Required work:
(a) Using the text on euro bonds and Italian yields, answer these questions.
(i) In which city did Angela Merkel hold her press conference with Mario Monti and Nicolas Sarkozy?
(ii) What yield did investors demand on the two-year bond at Friday's sale?
(iii) How much must Italy pay back on Feb. 1 for debt sold 10 years ago?
(b) List every person named in the text on euro bonds and Italian yields, giving each one's full name and the position the text states.

Germany Recalcitrant on Euro Bonds, Italian Yields Move Back Above 7%

The euro zone sovereign debt situation continues to weigh on the euro. Earlier this week we saw Germany fail to sell the maximum amount that a bond auction and in a subsequent press conference held by German Chancellor Angela Merkel she ruled out support for euro bonds.

From Bloomberg: "German Chancellor Angela Merkel again ruled out joint euro-area borrowing and an expanded role for the European Central Bank in fighting the debt crisis.

Euro bonds are "not needed and not appropriate," Merkel said today at a press conference with Italian Prime Minister Mario Monti and French President Nicolas Sarkozy in Strasbourg, France. She said euro bonds would "level the difference" in euro-region interest rates. "It would be a completely wrong signal to ignore those diverging interest rates because they're an indicator of where work still needs to be done.""

In the same conference, with France's Sarkozy and Italy's Monti by her side, Merkel announced a plan to change EU treaties in order to enshrine automatic sanctions and debt brakes in a closer "fiscal union."

But with no clear and easy short-term solutions for the sovereign debt crisis at hand, the markets continue to worry about strains on periphery funding costs, and we saw that borne out by Italian borrowing costs yesterday and today.

Italian 10-Year Yields Above 7% for Second Day on Weak Auction

Italy was again in the crosshairs as it's 10-year yield climbed above 7% yesterday and Italian bonds extended their losses, and thereby saw a yields pushed even higher, in today session.

The catalyst here was a poor Italian debt auction:

From Financial Times: "Italy's borrowing costs shot higher on Friday as Rome was forced to pay euro-era high interest rates to investors in what analysts called an "awful" auction of short-term debt.

Friday's sale came at a much higher cost to Italy's treasury than previous sales, as investors demanded a yield of 7.814 per cent on the two-year bond, up from 4.628 per cent at the previous sale of this maturity in October. The six-month bill demanded a yield of 6.504 per cent - a euro-era high - up from 3.535 per cent in the October sale."

The poor debt auction, which Italy is paying more than 7% borrow for six months, will add pressure on the new Italian government to introduce additional budget measures that aims to cut the country's debt load, as well as reforms to the economy to help its growth rate. The rub of course is that any changes will take time to implement and despite how fast Monti and his Cabinet may work, it will take a long time for market confidence around Italy's finances to come back.

What to do during the interim is the main question, and how much more difficult will the job be if euro zone enters a period of strong contraction? Italy does have some time before its soaring borrowing costs begin to have a lasting impact.

From Bloomberg: "The soaring borrowing costs won't have a lasting impact on Italy's debt even as the Treasury prepares to sell 440 billion euros of bonds and bills next year, Maria Cannata, director of public debt at the Treasury, said on Nov. 16.

The amount "sounds prohibitive, but it's not, even if things have gotten more complicated as investors are frightened by the volatility," Cannata said at a conference in Milan. Italy's first bond redemption comes on Feb. 1, when it must pay back 26 billion euros for debt sold 10 years ago."

The market meanwhile is deciding that the main answer is to dump riskier assets and the Euro, which fell to a 7-week low against the US dollar at 1.3225. It wasn't just against the dollar that the Euro was weaker, as it saw broad weakness in today's session.

Entries supplied:
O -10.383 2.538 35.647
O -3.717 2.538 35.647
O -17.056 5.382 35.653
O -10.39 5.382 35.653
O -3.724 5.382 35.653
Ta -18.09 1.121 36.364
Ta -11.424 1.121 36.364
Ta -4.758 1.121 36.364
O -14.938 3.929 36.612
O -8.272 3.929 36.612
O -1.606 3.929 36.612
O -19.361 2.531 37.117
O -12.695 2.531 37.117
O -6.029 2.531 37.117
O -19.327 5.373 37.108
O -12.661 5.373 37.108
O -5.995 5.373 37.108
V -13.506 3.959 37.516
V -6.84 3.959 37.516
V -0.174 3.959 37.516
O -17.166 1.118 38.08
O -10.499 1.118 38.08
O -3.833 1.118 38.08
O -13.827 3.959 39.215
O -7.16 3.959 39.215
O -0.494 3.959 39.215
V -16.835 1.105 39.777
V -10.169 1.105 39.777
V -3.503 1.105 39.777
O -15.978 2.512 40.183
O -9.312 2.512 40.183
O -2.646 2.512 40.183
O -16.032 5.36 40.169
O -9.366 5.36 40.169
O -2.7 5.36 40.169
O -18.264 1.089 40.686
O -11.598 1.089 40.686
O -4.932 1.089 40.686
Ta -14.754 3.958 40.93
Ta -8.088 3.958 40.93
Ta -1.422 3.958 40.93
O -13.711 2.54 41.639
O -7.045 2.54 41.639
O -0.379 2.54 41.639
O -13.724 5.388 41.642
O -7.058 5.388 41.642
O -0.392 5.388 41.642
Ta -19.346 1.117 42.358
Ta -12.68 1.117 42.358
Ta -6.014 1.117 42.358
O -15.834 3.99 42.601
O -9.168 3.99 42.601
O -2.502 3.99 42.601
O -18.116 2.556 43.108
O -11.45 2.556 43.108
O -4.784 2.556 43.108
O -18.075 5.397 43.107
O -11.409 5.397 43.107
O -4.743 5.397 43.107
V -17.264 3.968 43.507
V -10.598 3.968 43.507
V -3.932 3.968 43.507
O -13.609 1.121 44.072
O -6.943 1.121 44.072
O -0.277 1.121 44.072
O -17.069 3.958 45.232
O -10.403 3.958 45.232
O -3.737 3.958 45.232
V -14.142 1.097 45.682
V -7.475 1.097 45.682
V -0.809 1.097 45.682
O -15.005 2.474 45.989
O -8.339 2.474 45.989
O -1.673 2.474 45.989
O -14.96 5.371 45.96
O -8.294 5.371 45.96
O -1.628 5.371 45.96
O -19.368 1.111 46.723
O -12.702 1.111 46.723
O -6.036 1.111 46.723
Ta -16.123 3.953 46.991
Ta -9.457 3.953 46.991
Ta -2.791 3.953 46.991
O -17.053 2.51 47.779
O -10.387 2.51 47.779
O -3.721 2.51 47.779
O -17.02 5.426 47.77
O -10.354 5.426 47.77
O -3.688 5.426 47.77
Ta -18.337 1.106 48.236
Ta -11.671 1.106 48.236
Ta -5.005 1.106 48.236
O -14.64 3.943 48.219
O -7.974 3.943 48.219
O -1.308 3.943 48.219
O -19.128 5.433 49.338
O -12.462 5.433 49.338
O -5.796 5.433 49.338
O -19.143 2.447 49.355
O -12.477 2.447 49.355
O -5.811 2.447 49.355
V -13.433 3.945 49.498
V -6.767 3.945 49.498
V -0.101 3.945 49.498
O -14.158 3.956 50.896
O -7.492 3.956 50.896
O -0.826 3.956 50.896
==
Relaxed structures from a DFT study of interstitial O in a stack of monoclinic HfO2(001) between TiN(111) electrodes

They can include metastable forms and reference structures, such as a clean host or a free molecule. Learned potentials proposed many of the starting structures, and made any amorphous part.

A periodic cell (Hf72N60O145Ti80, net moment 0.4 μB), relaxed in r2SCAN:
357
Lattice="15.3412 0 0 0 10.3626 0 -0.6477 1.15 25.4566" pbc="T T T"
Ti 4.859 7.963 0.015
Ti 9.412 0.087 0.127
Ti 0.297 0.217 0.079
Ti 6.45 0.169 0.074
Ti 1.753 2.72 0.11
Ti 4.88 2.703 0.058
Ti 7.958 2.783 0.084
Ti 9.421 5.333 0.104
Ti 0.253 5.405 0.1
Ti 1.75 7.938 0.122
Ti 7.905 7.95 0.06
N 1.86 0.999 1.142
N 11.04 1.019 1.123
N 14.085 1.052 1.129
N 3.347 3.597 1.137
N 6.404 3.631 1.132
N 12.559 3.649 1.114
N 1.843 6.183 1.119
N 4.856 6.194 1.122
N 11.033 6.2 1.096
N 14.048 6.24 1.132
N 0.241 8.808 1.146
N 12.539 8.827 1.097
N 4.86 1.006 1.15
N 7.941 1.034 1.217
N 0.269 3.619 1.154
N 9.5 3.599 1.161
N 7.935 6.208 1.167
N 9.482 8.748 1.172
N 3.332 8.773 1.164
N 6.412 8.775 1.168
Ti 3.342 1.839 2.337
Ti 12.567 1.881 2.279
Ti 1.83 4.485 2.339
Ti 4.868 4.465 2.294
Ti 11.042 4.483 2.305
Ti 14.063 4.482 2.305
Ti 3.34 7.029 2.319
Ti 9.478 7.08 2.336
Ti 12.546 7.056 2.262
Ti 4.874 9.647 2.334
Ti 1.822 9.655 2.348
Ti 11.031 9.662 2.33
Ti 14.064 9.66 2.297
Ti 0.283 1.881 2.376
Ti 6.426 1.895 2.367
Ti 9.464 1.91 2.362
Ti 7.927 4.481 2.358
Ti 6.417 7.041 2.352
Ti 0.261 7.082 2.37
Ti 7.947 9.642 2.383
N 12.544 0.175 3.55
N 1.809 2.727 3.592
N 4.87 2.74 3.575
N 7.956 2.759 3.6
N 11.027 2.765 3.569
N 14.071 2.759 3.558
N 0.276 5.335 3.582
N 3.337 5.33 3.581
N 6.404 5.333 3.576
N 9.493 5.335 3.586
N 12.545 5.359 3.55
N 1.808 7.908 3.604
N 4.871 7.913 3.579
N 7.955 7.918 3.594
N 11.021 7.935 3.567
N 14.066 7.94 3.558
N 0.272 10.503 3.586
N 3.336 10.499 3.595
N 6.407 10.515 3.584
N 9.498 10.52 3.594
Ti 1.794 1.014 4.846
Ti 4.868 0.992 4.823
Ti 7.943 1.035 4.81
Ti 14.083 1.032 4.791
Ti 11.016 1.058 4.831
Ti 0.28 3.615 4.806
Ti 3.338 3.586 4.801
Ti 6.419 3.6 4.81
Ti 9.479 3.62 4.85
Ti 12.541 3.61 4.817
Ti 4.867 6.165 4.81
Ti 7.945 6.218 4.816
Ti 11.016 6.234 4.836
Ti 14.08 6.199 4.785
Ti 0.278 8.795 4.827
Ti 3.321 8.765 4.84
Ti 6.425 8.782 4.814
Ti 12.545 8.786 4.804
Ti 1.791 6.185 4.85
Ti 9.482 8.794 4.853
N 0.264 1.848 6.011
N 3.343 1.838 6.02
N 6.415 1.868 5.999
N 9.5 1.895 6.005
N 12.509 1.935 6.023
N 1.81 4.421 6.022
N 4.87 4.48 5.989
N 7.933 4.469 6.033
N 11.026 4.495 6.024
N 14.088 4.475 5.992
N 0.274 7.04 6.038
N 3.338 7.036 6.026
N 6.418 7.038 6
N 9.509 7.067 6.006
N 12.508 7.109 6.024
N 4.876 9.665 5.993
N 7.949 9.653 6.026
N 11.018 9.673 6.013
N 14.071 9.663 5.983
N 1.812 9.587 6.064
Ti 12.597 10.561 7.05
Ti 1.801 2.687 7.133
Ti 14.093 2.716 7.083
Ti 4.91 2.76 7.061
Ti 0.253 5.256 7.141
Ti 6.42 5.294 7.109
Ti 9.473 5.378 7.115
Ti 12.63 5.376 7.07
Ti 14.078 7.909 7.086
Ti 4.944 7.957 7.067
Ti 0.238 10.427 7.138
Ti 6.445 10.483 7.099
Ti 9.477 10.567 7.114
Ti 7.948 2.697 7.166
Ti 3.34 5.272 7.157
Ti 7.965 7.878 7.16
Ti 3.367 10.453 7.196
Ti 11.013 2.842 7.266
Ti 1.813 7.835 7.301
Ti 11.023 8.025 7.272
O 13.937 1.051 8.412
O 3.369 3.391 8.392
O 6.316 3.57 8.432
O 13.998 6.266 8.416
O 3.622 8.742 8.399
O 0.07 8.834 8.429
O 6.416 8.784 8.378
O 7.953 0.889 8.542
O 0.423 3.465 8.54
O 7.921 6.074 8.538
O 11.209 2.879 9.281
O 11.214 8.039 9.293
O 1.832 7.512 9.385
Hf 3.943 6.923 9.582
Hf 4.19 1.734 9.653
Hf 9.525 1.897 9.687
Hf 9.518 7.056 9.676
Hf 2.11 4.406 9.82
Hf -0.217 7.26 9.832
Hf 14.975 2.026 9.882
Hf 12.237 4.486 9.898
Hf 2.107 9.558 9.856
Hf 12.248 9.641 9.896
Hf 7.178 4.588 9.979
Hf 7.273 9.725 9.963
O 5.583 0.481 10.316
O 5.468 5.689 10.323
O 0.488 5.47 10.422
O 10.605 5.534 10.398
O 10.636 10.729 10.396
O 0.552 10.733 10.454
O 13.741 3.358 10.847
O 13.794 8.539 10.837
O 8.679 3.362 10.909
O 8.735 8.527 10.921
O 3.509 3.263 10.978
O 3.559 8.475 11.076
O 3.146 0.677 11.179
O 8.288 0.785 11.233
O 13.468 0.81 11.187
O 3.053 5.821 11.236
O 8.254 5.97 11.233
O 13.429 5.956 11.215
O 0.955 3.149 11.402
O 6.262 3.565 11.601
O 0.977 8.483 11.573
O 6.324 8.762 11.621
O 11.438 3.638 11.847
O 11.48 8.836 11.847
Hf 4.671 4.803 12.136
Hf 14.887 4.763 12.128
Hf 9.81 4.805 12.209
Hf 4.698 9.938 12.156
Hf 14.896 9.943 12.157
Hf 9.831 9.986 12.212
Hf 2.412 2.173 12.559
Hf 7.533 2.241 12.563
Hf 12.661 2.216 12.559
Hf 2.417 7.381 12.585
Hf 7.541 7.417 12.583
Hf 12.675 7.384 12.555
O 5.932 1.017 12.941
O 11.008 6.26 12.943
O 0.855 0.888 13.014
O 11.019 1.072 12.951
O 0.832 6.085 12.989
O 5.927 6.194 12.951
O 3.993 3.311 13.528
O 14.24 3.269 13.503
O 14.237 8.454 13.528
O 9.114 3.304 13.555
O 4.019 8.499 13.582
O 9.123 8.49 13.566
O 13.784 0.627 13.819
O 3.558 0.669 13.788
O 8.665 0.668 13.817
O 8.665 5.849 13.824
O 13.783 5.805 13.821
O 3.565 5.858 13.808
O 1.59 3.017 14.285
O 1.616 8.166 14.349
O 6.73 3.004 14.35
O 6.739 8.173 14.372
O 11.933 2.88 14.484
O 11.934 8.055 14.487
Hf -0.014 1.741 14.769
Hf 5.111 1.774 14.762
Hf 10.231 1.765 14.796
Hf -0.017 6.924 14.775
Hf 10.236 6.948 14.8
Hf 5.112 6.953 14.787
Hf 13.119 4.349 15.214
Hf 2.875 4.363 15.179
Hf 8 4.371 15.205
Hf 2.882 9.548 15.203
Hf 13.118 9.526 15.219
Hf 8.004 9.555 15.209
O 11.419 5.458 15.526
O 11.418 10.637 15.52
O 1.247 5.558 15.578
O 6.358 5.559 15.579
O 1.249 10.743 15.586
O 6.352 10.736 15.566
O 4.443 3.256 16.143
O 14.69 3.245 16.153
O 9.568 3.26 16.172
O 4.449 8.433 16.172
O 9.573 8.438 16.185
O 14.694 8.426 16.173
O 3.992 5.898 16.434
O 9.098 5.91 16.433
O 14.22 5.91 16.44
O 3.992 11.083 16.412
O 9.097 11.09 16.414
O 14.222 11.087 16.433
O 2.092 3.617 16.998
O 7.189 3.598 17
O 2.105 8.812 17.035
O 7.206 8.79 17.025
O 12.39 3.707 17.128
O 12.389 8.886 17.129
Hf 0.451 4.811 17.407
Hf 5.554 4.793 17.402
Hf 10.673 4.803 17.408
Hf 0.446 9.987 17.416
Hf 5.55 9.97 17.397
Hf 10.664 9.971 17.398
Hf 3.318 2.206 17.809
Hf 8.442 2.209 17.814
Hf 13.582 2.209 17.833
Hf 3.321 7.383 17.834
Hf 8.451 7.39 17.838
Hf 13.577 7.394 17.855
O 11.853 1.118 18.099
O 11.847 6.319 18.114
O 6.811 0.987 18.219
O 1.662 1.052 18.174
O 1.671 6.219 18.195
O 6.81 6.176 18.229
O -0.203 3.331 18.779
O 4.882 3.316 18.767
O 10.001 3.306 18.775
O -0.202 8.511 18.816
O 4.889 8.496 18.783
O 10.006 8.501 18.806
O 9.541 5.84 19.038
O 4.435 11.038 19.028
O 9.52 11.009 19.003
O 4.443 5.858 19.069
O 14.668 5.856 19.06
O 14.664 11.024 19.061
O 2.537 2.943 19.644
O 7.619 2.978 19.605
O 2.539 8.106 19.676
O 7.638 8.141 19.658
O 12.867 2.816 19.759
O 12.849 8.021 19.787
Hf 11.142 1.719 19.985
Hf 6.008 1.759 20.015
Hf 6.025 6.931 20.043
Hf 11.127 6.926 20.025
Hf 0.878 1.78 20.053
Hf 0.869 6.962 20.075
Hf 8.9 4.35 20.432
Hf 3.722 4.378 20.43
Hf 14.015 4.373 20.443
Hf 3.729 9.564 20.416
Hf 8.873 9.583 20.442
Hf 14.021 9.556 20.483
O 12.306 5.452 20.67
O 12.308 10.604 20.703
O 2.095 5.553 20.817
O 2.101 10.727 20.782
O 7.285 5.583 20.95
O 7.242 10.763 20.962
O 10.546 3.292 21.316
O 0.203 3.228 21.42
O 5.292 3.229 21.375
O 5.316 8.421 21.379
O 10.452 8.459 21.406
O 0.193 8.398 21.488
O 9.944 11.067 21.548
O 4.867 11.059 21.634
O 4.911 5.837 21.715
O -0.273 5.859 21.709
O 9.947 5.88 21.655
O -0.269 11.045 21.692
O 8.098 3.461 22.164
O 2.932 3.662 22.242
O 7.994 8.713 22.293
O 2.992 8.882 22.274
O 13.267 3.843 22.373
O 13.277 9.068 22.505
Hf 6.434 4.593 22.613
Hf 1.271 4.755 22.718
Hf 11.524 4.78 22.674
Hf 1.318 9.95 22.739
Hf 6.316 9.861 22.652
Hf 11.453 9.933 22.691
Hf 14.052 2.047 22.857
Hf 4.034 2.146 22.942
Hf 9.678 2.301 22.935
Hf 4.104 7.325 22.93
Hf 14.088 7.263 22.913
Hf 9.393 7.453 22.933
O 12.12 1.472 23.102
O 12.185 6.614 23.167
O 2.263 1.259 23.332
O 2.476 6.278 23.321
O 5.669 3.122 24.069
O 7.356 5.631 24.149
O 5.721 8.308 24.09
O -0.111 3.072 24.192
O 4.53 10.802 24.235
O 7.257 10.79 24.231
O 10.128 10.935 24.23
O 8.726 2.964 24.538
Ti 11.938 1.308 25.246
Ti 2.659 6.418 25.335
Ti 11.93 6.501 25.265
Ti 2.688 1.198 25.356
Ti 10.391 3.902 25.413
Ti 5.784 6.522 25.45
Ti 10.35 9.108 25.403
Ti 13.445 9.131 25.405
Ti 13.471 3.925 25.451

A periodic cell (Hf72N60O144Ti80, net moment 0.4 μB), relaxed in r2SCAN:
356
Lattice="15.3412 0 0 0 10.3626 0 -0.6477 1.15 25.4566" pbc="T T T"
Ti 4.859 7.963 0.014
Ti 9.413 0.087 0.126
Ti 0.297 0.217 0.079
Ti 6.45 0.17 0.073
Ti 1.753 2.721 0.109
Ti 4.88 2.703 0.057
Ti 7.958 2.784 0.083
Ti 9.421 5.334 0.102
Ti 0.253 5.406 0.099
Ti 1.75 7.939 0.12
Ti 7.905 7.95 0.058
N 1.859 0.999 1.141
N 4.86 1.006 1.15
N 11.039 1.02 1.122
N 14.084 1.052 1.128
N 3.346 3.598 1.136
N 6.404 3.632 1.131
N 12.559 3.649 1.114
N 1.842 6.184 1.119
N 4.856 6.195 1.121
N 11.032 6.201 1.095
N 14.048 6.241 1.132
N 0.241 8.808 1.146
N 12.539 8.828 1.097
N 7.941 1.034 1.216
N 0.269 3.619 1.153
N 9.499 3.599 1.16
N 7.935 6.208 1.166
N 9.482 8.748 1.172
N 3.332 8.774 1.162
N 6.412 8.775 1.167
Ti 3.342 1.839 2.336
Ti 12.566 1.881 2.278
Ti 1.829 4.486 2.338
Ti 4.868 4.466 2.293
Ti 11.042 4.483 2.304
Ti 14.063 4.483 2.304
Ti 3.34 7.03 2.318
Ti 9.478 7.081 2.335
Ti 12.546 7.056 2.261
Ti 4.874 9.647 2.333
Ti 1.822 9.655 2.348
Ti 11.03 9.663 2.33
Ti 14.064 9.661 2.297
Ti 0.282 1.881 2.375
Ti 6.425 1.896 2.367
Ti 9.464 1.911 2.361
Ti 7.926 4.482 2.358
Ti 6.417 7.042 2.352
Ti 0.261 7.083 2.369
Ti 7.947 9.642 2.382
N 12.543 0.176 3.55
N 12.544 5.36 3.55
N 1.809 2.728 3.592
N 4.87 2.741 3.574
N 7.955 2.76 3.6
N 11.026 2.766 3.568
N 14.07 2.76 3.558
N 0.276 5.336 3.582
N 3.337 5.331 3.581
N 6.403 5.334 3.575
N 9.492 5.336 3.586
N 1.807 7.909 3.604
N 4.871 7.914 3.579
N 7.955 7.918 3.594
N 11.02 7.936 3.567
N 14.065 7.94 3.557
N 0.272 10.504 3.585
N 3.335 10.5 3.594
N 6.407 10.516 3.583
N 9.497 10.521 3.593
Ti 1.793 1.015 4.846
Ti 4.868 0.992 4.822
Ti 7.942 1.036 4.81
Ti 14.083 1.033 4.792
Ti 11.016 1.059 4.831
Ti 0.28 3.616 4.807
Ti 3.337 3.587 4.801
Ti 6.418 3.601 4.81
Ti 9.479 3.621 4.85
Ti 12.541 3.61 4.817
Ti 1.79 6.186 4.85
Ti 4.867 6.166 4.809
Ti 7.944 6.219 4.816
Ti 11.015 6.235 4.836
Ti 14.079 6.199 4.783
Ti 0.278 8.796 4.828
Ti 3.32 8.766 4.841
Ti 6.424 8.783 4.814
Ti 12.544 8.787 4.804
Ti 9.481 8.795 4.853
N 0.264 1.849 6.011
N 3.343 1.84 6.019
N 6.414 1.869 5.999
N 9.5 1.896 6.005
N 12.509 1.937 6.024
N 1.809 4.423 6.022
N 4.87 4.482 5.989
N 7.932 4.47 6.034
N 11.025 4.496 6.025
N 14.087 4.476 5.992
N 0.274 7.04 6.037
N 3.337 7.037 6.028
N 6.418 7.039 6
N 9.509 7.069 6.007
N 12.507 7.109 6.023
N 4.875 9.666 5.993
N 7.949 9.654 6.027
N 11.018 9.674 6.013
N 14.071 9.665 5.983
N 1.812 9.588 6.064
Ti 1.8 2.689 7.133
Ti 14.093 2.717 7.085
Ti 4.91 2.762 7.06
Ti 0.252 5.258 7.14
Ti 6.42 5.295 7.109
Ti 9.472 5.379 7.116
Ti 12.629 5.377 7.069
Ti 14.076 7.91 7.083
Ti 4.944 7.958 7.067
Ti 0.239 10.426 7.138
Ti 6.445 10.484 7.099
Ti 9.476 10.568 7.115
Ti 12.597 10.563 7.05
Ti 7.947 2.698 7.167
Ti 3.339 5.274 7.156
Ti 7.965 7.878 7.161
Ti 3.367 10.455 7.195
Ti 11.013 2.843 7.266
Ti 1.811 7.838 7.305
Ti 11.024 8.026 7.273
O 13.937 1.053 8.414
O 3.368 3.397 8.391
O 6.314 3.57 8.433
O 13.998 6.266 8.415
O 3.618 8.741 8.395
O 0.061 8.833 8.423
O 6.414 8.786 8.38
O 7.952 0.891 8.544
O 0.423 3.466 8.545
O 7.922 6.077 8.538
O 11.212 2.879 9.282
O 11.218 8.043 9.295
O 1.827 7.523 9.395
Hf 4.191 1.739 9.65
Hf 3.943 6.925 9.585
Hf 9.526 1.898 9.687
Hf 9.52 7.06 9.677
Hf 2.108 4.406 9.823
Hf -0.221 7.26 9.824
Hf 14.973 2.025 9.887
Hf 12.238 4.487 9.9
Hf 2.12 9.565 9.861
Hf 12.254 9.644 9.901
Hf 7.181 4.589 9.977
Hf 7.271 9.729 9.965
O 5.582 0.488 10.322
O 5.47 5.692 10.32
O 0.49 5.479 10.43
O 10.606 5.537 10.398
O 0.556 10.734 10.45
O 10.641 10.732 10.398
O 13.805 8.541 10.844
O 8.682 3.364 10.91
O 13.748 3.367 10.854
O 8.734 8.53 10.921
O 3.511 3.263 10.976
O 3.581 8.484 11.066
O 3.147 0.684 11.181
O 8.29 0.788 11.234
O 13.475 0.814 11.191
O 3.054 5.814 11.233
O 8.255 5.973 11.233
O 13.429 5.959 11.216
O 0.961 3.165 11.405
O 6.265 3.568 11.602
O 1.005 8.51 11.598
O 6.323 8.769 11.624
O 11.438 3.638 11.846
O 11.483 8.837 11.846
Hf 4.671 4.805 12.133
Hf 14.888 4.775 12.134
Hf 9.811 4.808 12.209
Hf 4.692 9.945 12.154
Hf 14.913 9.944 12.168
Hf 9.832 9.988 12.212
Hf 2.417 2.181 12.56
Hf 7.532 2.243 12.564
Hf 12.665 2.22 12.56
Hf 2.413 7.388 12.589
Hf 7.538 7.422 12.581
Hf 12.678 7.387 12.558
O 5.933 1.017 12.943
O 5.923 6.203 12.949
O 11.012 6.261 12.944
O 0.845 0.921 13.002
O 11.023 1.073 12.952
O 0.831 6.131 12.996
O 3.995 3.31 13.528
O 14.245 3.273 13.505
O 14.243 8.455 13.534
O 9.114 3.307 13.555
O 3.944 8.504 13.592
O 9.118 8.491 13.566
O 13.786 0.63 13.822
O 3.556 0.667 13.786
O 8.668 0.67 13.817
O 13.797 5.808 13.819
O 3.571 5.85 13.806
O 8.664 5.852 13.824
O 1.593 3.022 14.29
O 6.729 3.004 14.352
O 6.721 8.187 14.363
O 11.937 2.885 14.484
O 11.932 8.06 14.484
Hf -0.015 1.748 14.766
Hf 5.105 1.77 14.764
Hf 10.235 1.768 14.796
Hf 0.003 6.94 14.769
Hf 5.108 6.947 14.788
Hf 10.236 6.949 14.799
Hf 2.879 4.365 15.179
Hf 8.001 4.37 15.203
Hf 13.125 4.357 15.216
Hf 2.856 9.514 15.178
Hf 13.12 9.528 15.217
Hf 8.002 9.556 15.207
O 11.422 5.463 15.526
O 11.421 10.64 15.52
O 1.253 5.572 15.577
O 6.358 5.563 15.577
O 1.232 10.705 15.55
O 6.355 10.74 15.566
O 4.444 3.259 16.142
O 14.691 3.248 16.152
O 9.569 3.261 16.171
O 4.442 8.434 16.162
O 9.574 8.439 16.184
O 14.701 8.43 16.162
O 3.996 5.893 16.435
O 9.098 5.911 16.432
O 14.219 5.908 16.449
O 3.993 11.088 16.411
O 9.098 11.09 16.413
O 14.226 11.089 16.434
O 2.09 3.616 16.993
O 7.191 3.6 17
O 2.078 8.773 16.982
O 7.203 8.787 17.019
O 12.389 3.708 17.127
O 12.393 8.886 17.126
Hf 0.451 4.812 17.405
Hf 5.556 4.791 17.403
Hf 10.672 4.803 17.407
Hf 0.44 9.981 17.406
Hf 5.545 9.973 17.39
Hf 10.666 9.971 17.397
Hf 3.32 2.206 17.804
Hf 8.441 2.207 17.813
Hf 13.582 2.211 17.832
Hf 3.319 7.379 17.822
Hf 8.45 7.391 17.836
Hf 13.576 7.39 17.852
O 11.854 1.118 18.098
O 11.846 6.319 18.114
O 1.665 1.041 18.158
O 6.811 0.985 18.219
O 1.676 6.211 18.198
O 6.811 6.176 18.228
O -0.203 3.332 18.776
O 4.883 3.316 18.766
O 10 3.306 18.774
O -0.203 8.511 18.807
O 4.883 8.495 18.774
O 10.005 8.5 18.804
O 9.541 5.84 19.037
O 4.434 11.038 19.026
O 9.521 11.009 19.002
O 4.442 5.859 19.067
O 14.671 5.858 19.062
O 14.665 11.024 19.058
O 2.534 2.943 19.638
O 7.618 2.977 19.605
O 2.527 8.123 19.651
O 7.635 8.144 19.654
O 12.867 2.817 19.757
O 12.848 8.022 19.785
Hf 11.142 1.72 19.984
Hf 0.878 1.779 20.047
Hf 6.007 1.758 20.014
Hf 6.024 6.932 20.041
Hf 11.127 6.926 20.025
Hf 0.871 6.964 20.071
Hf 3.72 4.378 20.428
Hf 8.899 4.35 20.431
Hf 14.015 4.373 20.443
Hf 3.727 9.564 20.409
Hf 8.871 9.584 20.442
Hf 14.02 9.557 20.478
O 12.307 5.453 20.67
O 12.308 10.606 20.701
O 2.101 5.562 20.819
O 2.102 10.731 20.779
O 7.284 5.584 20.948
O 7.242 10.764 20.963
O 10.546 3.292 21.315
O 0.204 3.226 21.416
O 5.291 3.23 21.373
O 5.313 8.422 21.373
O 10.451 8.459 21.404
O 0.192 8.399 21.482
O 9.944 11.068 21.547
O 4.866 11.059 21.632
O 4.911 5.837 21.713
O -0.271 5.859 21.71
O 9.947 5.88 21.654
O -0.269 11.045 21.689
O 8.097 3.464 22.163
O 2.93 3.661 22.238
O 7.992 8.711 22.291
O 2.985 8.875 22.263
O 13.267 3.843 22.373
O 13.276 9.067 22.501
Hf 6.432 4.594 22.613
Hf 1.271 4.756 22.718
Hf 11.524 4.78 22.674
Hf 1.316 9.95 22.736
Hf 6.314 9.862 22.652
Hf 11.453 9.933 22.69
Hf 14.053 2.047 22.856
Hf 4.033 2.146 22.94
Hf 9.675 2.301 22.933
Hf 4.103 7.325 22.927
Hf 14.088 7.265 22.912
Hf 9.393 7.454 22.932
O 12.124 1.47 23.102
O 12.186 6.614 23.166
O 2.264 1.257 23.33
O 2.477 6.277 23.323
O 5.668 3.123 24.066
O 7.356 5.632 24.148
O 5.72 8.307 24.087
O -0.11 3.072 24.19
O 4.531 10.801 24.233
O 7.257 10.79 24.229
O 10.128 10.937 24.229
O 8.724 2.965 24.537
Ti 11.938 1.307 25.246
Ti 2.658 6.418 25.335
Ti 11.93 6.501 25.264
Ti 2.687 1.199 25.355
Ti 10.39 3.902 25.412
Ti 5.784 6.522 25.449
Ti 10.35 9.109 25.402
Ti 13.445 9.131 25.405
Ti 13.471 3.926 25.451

Solved tasks:
(a)
(i) The press conference was held in Strasbourg.
(ii) Investors demanded a yield of 7.814 per cent.
(iii) Italy must pay back 26 billion euros.

(b)
- Angela Merkel, German Chancellor
- Mario Monti, Italian Prime Minister
- Nicolas Sarkozy, French President
- Maria Cannata, director of public debt at the Treasury